Your instructions: Three statements about the ruling in Civil Suit E392 of 2018 follow. For each one, answer yes or no according to whether it agrees with the ruling, and quote the exact words that decide the matter. (a) All three applications were filed by the plaintiff. (b) The court gave the parties time to negotiate. (c) The supporting affidavit of Francis Mundia was sworn on 24/3/2022.

Excerpted passage:
Neutral citation: [2024] KEHC 9928 (KLR)

Republic of Kenya

In the High Court at Nairobi (Milimani Commercial Courts)

Commercial and Tax

Civil Suit E392 of 2018

A Mabeya, J

July 31, 2024

Between

Village Auto Bazaar Ltd

Plaintiff

and

African Banking Corporation

Defendant

Ruling

1. This ruling determines 3 applications. These are dated 22/11/2018 and 24/3/2022 by the plaintiff and the one dated 29/7/2022 by the defendant. I propose to deal with them in accordance with their date of filing.

2. Before delving into their determination, I should have point out that the applications took a long time to be determined because of the false impression by the parties. In a bid to enforce the provisions of Article 159 of the Constitution on ADR, the court gave the parties time to negotiate. They kept on postponing until the Court decided to cut short the protracted “negotiations”. Be that as it may, I will proceed now to determine the applications.

Notice Motion dated 22/11/2018 3. The application was brought under Order 40 rules 2, (4(1) & 8 of the Civil Procedure Rules, sections 1A, 1B & 3A of the Civil Procedure Act, CAP 21 Laws of Kenya. The application seeks injunctive orders to restrain the defendant from selling the properties known as Title No Mombasa/MS/Block 1/359 and L.R. NO 209/2292 Grant No I.R 73618 Nairobi (“the suit properties”) pending the determination of the suit.

4. The application was supported by the grounds set out on the face of it and the supporting affidavit of FRANCIS MUNDIA sworn on 22/11/2018. The plaintiff stated that the defendant issued a statutory demand with respect to two of its properties for a colossal sum of Kshs. 286,866,948. 85. that the statutory notice was unlawful, illegal and unjustifiable since the loan accounts had been mismanaged and loaded with exorbitant penalties and interest. That the defendant had created numerous loan accounts on behalf of the plaintiff without its authorization solely for the purpose of charging interest.

Given information:

| Compound | Symmetry | Theory | Remark | Alloy formation enthalpy from the Cm parent compounds Hf$_{3}$S$_{3}$Se$_{2}$Te and Ti$_{3}$S$_{3}$Se$_{2}$Te [meV atom⁻¹] |
|---|---|---|---|---|
| monoclinic Hf$_{2}$TiS$_{3}$Se$_{2}$Te | Cm | r2SCAN+SOC | doubtful: it includes the strain energy of another functional's geometry | 25.92 |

Response to the exercise:
(a) No: "These are dated 22/11/2018 and 24/3/2022 by the plaintiff and the one dated 29/7/2022 by the defendant."
(b) Yes: "the court gave the parties time to negotiate"
(c) No: "the supporting affidavit of FRANCIS MUNDIA sworn on 22/11/2018"